Rick Perry’s lawsuit to get on the ballot…

…  in Virginia’s Republican primary raises some interesting issues.  Some election law experts have been quoted in the past 24 hours as being very dismissive of the suit.   You can read the Complaint in U.S. District Court in Richmond here.  Although I think it will ultimately lose, the constitutional question — why does Virginia require that the signatures only be collected by registered voters? — is one that is ripe for challenge in the appropriate case.  Unfortunately for Rick Perry, I don’t think that his is the appropriate case.

The legal backdrop is that the U.S. Supreme Court has held, in a Colorado case — Buckley v. American Constitutional Law Foundation, Inc., 525 U.S. 182 (1999) — that the Constitution prohibits a state from attaching significant burdens on the process of passing petitions around.  For example, a state cannot prohibit paid solicitors of petition signatures; that was decided in another Colorado case, Meyer v. Grant, 486 U.S. 414 (1988).

In Buckley, the Court held that three restrictions were invalid:

(1) the requirement that initiative-petition circulators be registered voters, Colo.Rev.Stat. § 1–40–112(1) (1998);

(2) the requirement that they wear an identification badge bearing the circulator’s name, § 1–40–112(2); and

(3) the requirement that proponents of an initiative report the names and addresses of all paid circulators and the amount paid to each circulator.

The Supreme Court’s overall approach was to consider whether the restrictions significantly interfered with political speech:

…the First Amendment requires us to be vigilant … to guard against undue hindrances to political conversations and the exchange of ideas… We are satisfied that… the restrictions in question significantly inhibit communication with voters about proposed political change, and are not warranted by the state interests (administrative efficiency, fraud detection, informing voters) alleged to justify those restrictions.

Buckley v. Am. Constitutional Law Found., Inc., 525 U.S. 182, 192, 119 S. Ct. 636, 642, 142 L. Ed. 2d 599 (1999).

The Court went on to discuss the number of registered voters in Colorado, the number of unregistered Colorado residents, and so on in a way that implies that those numbers matter (though ultimately their logic does not depend on the numbers).  This is important because the Court also reiterated that there is no litmus test for approving or disapproving these regulations.
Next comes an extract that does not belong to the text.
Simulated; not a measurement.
{"material": "amorphous Si₀.₉Be₀.₁O₁.₉ on 4H-SiC", "family": "amorphous insulators on GaN and silicon carbide", "design": {"channel": "4H-SiC", "host": "Si", "guest": "Be", "share": 0.1, "nitrogen": 0}, "what": "one periodic stack of amorphous Si₀.₉Be₀.₁O₁.₉ and 4H-SiC(0001), with two interfaces", "formula": "Be4C120H24O84Si154", "method": "Quenched from the melt with the learned potential PET-MAD, and partly relaxed in r²SCAN with the channel's inner planes held. The barriers use this stack's line-up, HSE06 edges for the channel, and dielectric-dependent PBE0 edges for the vibrating glass. The channel is two mirrored halves, whose backs are capped with hydrogen and face each other across a gap.", "check_against_measurements": {"summary": "Barriers for holes were compared with 18 photoemission values from three groups, mostly of simple oxides on GaN. A change of insulator within one group's values was 0.63 eV off, against 1.03 eV for predicting no change, but among the metal oxides alone it was hardly better than predicting no change. Barriers for electrons failed the same check (1.6 eV off, no better than no change), and oxynitrides, the interface's own dipole and the other properties are unchecked.", "properties": {"barrier for holes": {"bar": "missed, with an error in a change of 0.63 eV, where 0.5 was allowed and predicting no change gives 1.03", "least_change_taken_as_resolved": "0.65 eV"}}, "failed": {"barrier for electrons": "an error in a change of 1.63 eV, against a bar of 0.50 and 1.60 for predicting no change"}}, "known_limit": "Against 12 measured cases on GaN and SiC, ten of this method's conduction edges were within about 0.8 eV, as often high as low. MgO's was about 3 eV too low, and that of an oxide of Al and Ti 1.5 eV too high. So a change in the barrier for electrons between insulators was no better than predicting none.", "caveats": ["By our own rule, a cell is partly crystallised if its cations' strongest Bragg peak is over half a perfect crystal's. Glassy ones have 0.15 to 0.4 of it, and some lie between.", "The hybrid's gaps of these glasses can miss those of real films by about 2 eV either way. Silica's is 9.9 eV against a measured 8.9 (Afanas'ev and Stesmans, 2000), and MgO's barriers on GaN are 2.3 eV for holes and 0.1 for electrons, against a measured 1.2 and 2.8 (Supardan and colleagues, 2019)."], "against_photoemission": "This very pair wasn't compared. In the check's SiO₂ on 4H-SiC, the insulator's conduction edge over the channel's valence edge is 0.13 eV above one group's measured value, and the barrier for holes is 0.88 eV above one group's measured value. This design may miss by another amount.", "quench_ps": 13.8, "partly_crystallised": false, "strongest_bragg_peak_of_the_cations": 0.251, "barriers_ev": {"electrons": 3.391, "holes": 2.981}, "r2scan_gap_at_one_k_point_ev": 2.931, "largest_force_left_ev_angstrom": 0.11, "structure_from_learned_potential": {"lattice_angstrom": [[9.228, 5.328, 0.0], [-9.228, 5.328, 0.0], [0.0, 0.0, 45.835]], "sites_fractional": [["Si", 0.0016, 0.5071, 0.5976], ["Si", 0.1608, 0.8331, 0.5968], ["Si", 0.0013, 0.0012, 0.5962], ["Si", 0.1671, 0.3386, 0.5974], ["Si", 0.3349, 0.668, 0.5958], ["Si", 0.3362, 0.1628, 0.5997], ["Si", 0.5006, 0.4999, 0.5992], ["Si", 0.664, 0.8338, 0.5976], ["Si", 0.4992, 0.9959, 0.5964], ["Si", 0.674, 0.3335, 0.6022], ["Si", 0.8329, 0.6705, 0.596], ["Si", 0.8414, 0.1687, 0.5996], ["C", 0.1678, 0.6695, 0.5837], ["C", 0.3323, 0.9982, 0.5842], ["C", 0.1707, 0.1699, 0.5854], ["C", 0.3354, 0.5002, 0.5841], ["C", 0.501, 0.8331, 0.5819], ["C", 0.5041, 0.3322, 0.5871], ["C", 0.664, 0.6667, 0.5844], ["C", 0.8333, 0.0005, 0.5846], ["C", 0.6705, 0.1672, 0.5866], ["C", 0.8314, 0.5003, 0.585], ["C", 0.9988, 0.835, 0.5817], ["C", 0.9999, 0.3372, 0.5841], ["Si", 0.1667, 0.6672, 0.5426], ["Si", 0.3328, 0.9997, 0.5429], ["Si", 0.168, 0.1674, 0.5434], ["Si", 0.3339, 0.4998, 0.5429], ["Si", 0.5003, 0.8333, 0.542], ["Si", 0.5012, 0.3331, 0.5442], ["Si", 0.6657, 0.6666, 0.543], ["Si", 0.8328, 0.0001, 0.5431], ["Si", 0.6679, 0.1675, 0.5439], ["Si", 0.8322, 0.4991, 0.5433], ["Si", 0.9998, 0.8336, 0.5418], ["Si", 0.9995, 0.3339, 0.543], ["C", 0.1667, 0.5, 0.5293], ["C", 0.3333, 0.8333, 0.5293], ["C", 0.1667, 1.0, 0.5293], ["C", 0.3333, 0.3333, 0.5293], ["C", 0.5, 0.6667, 0.5293], ["C", 0.5, 0.1667, 0.5293], ["C", 0.6667, 0.5, 0.5293], ["C", 0.8333, 0.8333, 0.5293], ["C", 0.6667, 1.0, 0.5293], ["C", 0.8333, 0.3333, 0.5293], ["C", 0.0, 0.6667, 0.5293], ["C", 0.0, 0.1667, 0.5293], ["Si", 0.1667, 0.5, 0.488], ["Si", 0.3333, 0.8333, 0.488], ["Si", 0.1667, 1.0, 0.488], ["Si", 0.3333, 0.3333, 0.488], ["Si", 0.5, 0.6667, 0.488], ["Si", 0.5, 0.1667, 0.488], ["Si", 0.6667, 0.5, 0.488], ["Si", 0.8333, 0.8333, 0.488], ["Si", 0.6667, 1.0, 0.488], ["Si", 0.8333, 0.3333, 0.488], ["Si", 0.0, 0.6667, 0.488], ["Si", 0.0, 0.1667, 0.488], ["C", 0.1667, 0.6667, 0.4743], ["C", 0.3333, 0.0, 0.4743], ["C", 0.1667, 0.1667, 0.4743], ["C", 0.3333, 0.5, 0.4743], ["C", 0.5, 0.8333, 0.4743], ["C", 0.5, 0.3333, 0.4743], ["C", 0.6667, 0.6667, 0.4743], ["C", 0.8333, 0.0, 0.4743], ["C", 0.6667, 0.1667, 0.4743], ["C", 0.8333, 0.5, 0.4743], ["C", 0.0, 0.8333, 0.4743], ["C", 0.0, 0.3333, 0.4743], ["Si", 0.1667, 0.6667, 0.4331], ["Si", 0.3333, 0.0, 0.4331], ["Si", 0.1667, 0.1667, 0.4331], ["Si", 0.3333, 0.5, 0.4331], ["Si", 0.5, 0.8333, 0.4331], ["Si", 0.5, 0.3333, 0.4331], ["Si", 0.6667, 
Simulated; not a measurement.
{"material": "amorphous Dy₂Zr₂O₇ on monolayer MoS₂", "family": "amorphous insulators on monolayer channels", "design": {"channel": "MoS2", "host": "Zr", "guest": "Dy", "share": 0.5, "nitrogen": 0}, "what": "one periodic stack of partly crystallised Dy₂Zr₂O₇ and monolayer MoS₂, with two interfaces", "formula": "Dy20Mo12Zr20H8O74S24", "method": "A stack is periodic, with one perfect trigonal prismatic sheet of 12 formula units between the two faces of a film of the insulator. The film was melted and quenched alone by the learned potential PET-MAD, with every mass set to 25 u, and four hydrogens on each face, which extra anions balance (two H₂O in an oxide). Restraints kept it within 21 Å, the anions apart, and each hydrogen on an anion near its face. That potential, with D3's dispersion, laid the sheet on the film and set the stack's height. Then r²SCAN+rVV10 relaxed its atoms for up to about eight steps at Γ, and r²SCAN at one other k-point lined up the sheet and the film's middle by the potentials at their atoms. The insulator's edges are medians over 6 cells of the glass alone, which PET-MAD quenched and r²SCAN relaxed. They are from PBE0 with 1/ε∞ of exact exchange, in one snapshot of PET-MAD's zero-point and 300 K vibrations. The sheet is cut from the 2H crystal, as r²SCAN+rVV10 relaxes that. Its edges are the free sheet's in HSE06, each moved as spin–orbit coupling moves r²SCAN's. The code is our DFT code, but for the crystal, the spin–orbit shifts and the glass's ε∞, which are VASP's.", "check_against_measurements": {"summary": "This method failed its check, against 20 barriers for holes by photoemission on MoS₂ and WS₂ of one or more layers. A change of insulator was 1.31 eV off (root mean square), where 0.5 was allowed and predicting no change gives 1.28. The values were 1.0 eV off, and the worst, one each of TiO₂ and ZnO, 2.5 eV. Three changes of channel on silica were 0.95 eV off, against 0.57. Six conduction edges by internal photoemission were from 0.4 eV too low to 1.4 eV too high. These figures are from before hydrogen was tethered to the anions in the melt. The channel's gap, which the barrier for electrons subtracts, is unchecked, as are the density, the permittivity and the bonds.", "properties": {}}, "known_limit": "Where our DFT code holds a lanthanide's 4f shell in the core, it uses pslibrary's PAW files with an added f projector. That projector was set by agreement with VASP, so a repeat in VASP isn't wholly independent.", "caveats": ["The barriers rest on the dipoles of the film's faces, which the potential and the assumed amount of hydrogen set, and the standard errors leave that out. The potential feels no long-range field, and nothing keeps a film unpolarised. So a stack's barriers are for the film's middle, between faces whose own can differ by 2 eV. An insulator that is grown on a sheet may meet it quite differently, and its screening of the sheet's gap isn't included.", "A stack has a gap if r²SCAN gives it over 0.3 eV at its one k-point. The others are averaged in, and the mean is unsound if they are the majority.", "The learned potential treated Dy as Y. DFT has Dy with its 4f shell in the core, so the edges leave out any 4f levels.", "By our own rule, a cell is partly crystallised if its cations' strongest Bragg peak is over half a perfect crystal's. Glassy ones have 0.15 to 0.4 of it, and some lie between.", "The hybrid's gaps of these glasses can miss those of real films by about 2 eV either way. Silica's is 9.9 eV against a measured 8.9 (Afanas'ev and Stesmans, 2000).", "The quick quench leaves defects in some films, such as molecules of water, or silicon with under four anions."], "against_photoemission": "This very pair wasn't compared. In the check's ZrO₂ on monolayer MoS₂, the barrier for holes is 1.51 eV below one group's measured value. In the check's ZrO₂ on multilayer MoS₂, the barrier for holes is 0.23 eV above one group's measured value. Those two groups' measurements conflict by about 1.7 eV, once the calculated change with thickness is allowed for. This design may miss by another amount.", "this_stack": {"electron_barrier_ev": 2.97, "hole_barrier_ev": 0.72, "r2scan_gap_at_one_k_point_ev": 1.803}, "mean_of_all_stacks": {"electron_barrier_ev": 2.941, "hole_barrier_ev": 0.747, "percent_with_a_gap": 100.0}, "partly_crystallised": true, "strongest_bragg_peak_of_the_cations": 0.659, "closest_pair_across_without_hydrogen": {"atoms": "S–O", "angstrom": 2.91}, "hydrogens_on_no_anion": 0, "oxygens_with_two_or_more_hydrogens": 0, "quench_ps": 15.0, "structure_from_learned_potential": {"lattice_angstrom": [[11.0, 0.0, 0.0], [-5.5, 9.526, 0.0], [0.0, 0.0, 23.777]], "sites_fractional": [["Mo", 0.1837, 0.6996, 0.0681], ["S", 0.8522, 0.367, 0.0016], ["S", 0.8514, 0.3663, 0.1331], ["Mo", 0.3509, 0.0344, 0.0687], ["S", 0.0183, 0.7005, 0.0022], ["S", 0.0174, 0.7002, 0.1332], ["Mo", 0.1832, 0.1996, 0.068], ["S", 0.8514, 0.8657, 0.0018], ["S", 0.8499, 0.8662, 0.1329], ["Mo", 0.3509, 0.5322, 0.0679], ["S", 0.0179, 0.1995, 0.0018], ["S", 0.0152, 0.1987, 0.1331], ["Mo", 0.5163, 0.8656, 0.0675], ["S", 0.1845, 0.5328, 0.0022], ["S", 0.1831, 0.5318, 0.133], ["Mo", 0.5193, 0.3681, 0.0675], ["S", 0.1841, 0.0333, 0.0027], ["S", 0.1812, 0.033, 0.1337], ["Mo", 0.6847, 0.6994, 0.0675], ["S", 0.3516, 0.366, 0.003], ["S", 0.3521, 0.3665, 0.1328], ["Mo", 0.8514, 0.0324, 0.0668], ["S", 0.5164, 0.6992, 0.0027], ["S", 0.5178, 0.6999, 0.133], ["Mo", 0.6861, 0.2013, 0.0665], ["S", 0.3491, 0.8682, 0.0039], ["S", 0.3512, 0.8658, 0.1337], ["Mo", 0.8514, 0.5327, 0.0676], ["S", 0.5175, 0.201, 0.0024], ["S", 0.5228, 0.204, 0.1315], ["Mo", 0.0165, 0.8659, 0.0678], ["S", 0.685, 0.533, 0.002], ["S", 0.6854, 0.534, 0.1332], ["Mo", 0.0165, 0.3649, 0.0675], ["S", 0.6832, 0.032, 0.0016], ["S", 0.6844, 0.0334, 0.1307], ["Dy", 0.2883, 0.8182, 0.5283], ["Dy", 0.3896, 0.361, 0.5024], ["O", 0.5495, 0.1876, 0.4713], ["O", 0.9358, 0.7124, 0.6444], ["O", 0.2356, 0.8907, 0.4438], ["O", 0.8719, 0.084, 0.4779], ["O", 0.0975, 0.1238, 0.7885], ["O", 0.9991, 0.316, 0.6436], ["O", 0.3639, 0.0537, 0.2371], ["Zr", 0.9636, 0.5553, 0.7903], ["O", 0.439, 0.749, 0.5693], ["O", 0.4194, 0.0416, 0.8854], ["O", 0.3898, 0.2152, 0.5717], ["Zr", 0.3948, 0.6009, 0.7218], ["O", 0.3006, 0.4163, 0.6761], ["Zr", 0.8794, 0.077, 0.2994], ["O", 0.6209, 0.4269, 0.5284], ["O", 0.1425, 0.8228, 0.7506], ["O", 0.0852, 0.1682, 0.3406], ["Zr", 0.7523, 0.8646, 0.4328], ["Zr", 0.362, 0.0302, 0.7227], ["O", 0.9047, 0.6262, 0.2678], ["Zr", 0.5803, 0.682, 0.5484], ["O", 0.7727, 0.7565, 0.4968], ["O", 0.3888, 0.2547, 0.3236], ["O", 0.6732, 0.625, 0.6081], ["O", 0.2733, 0.9152, 0.6483], ["O", 0.4706, 0.0051, 0.563], ["O", 0.5303, 0.3951, 0.8096], ["O", 0.8444, 0.3589, 0.4078], ["Zr", 0.0086, 0.9056, 0.7831], ["O", 0.4167, 0.9113, 0.7787], ["O", 0.5612, 0.8199, 0.689], ["O", 0.8088, 0.3616, 0.7949], ["Dy", 0.8234, 0.5562, 0.58], ["O", 0.6489, 0.7115, 0.3766], ["O", 0.8544, 0.655, 0.8002], ["O", 0.005, 0.9538, 0.6986], ["Zr", 0.1913, 0.7643, 0.3741], ["O", 0.6328, 0.6066, 0.2737], ["O", 0.2227, 0.1683, 0.4578], ["O", 0.9204, 0.591, 0.4919], ["Zr", 0.4289, 0.6848, 0.4099], ["O", 0.3866, 0.7946, 0.3478], ["O", 0.4937, 0.3765, 0.4201], ["Zr", 0.2642, 0.8514, 0.8374], ["Dy", 0.7006, 0.1333, 0.434], ["O", 0.2065, 0.3059, 0.2547], ["O", 0.3775, 0.7818, 0.8917], ["Zr", 0.6017, 0.2204, 0.5587], ["O", 0.707, 0.1346, 0.6135], ["O", 0.0713, 0.1192, 0.6051], ["O", 0.1215, 0.6351, 0.5843], ["O", 0.4717, 0.5905, 0.4745], ["Dy", 0.4747, 0.984, 0.2967], ["Dy", 0.7859, 0.7956, 0.671], ["O", 0.5809, 0.6144, 0.883], ["Dy", 0.0076, 0.8145, 0.4721], ["O", 0.6857, 0.0854, 0.8427], ["Zr", 0.0487, 0.1508, 0.4281], ["Dy", 0.3821, 0.1267, 0.4059], ["Dy", 0.714, 0.4398, 0.4459], ["O", 0.9581, 0.9355, 0.4128], ["O", 0.1062, 0.8881, 0.8528], ["O", 0.9369, 0.9278, 0.2828], ["O", 0.0988, 0.3517, 0.4098], ["Zr", 0.8413, 0.7174, 0.3158], ["O", 0.9441, 0.2876, 0.2927], ["Zr", 0.114, 0.7114, 0.6658], ["O", 0.7182, 0.4998,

Interestingly, one restriction that the Supreme Court did uphold in Buckley was that anyone submitting a petition to get a matter on the ballot had to submit petitions in a number equal to 5% of those who had voted for the position of Secretary of State the last time there was an election for that position.  The opinion does not state how many that is, but in 2010 about 1.6 million votes were cast for that position.  5% would mean that 80,000 signatures would have to be submitted.  The Supreme Court held that a requirement like that — 8 times more signatures, in a state with about 5,000,000 residents — was not an unconstitutional burden.  In Virginia, where we have 1.6 times the number of residents, we only require 10,000 signatures to get on the ballot.  Would the Supreme Court regard that as a significant burden on the ability to advocate for change?

The decision in Buckley seems to say that it is a restriction that serves no compelling governmental interest on the part of the state, so the number doesn’t really matter.  On the other hand, the caselaw going back into the 1980’s tells federal courts that there is no “litmus test” for looking at these sorts of restrictions.

Ultimately, Rick Perry’s suit will not achieve its purpose of getting him on the ballot, for two procedural reasons —

1.  It is too late, and there is no time.  The 1999 Colorado decision was based on a lawsuit brought in 1993.  The law is not so settled here that is a slam dunk for Perry, and I doubt that the U.S. District Court would just throw out the law in the next week or so without a lot of discussion and evidence and argument.

2.  And even if it were a slam dunk on the issue about which his lawyers feel most strongly — the illegality of the requirement that the petition-passers be registered voters — the fact is that he didn’t come close to the 10,000 signatures.  If he had submitted 15,000 signatures on petitions that had been passed by people who were not registered voters, the issue would be starkly and clearly drawn.  His answer, of course, is that they were trying to comply with the law, but that the difficulty of getting those signatures by complying with the law was just too great, and they shouldn’t be penalized for trying to do it legally.  But this procedural posture will require the U.S. District Court to decide the sticky question — is 10,000 signatures an unconstitutional burden on the right of political figures to try to affect change in this country?  And that is where I think Perry will lose.

Perry may well have a point that the registered-voter requirement is unconstitutional, but I doubt that the U.S. District Court will rule in his favor.

And in case you were wondering — there does not appear to be any ideological split on this issue — the basically liberal majority was joined by conservative Antonin Scalia in Buckley.   The challenge had been brought by a conservative legal group, represented by Gale Norton, who would later be President George W. Bush’s Secretary of the Interior.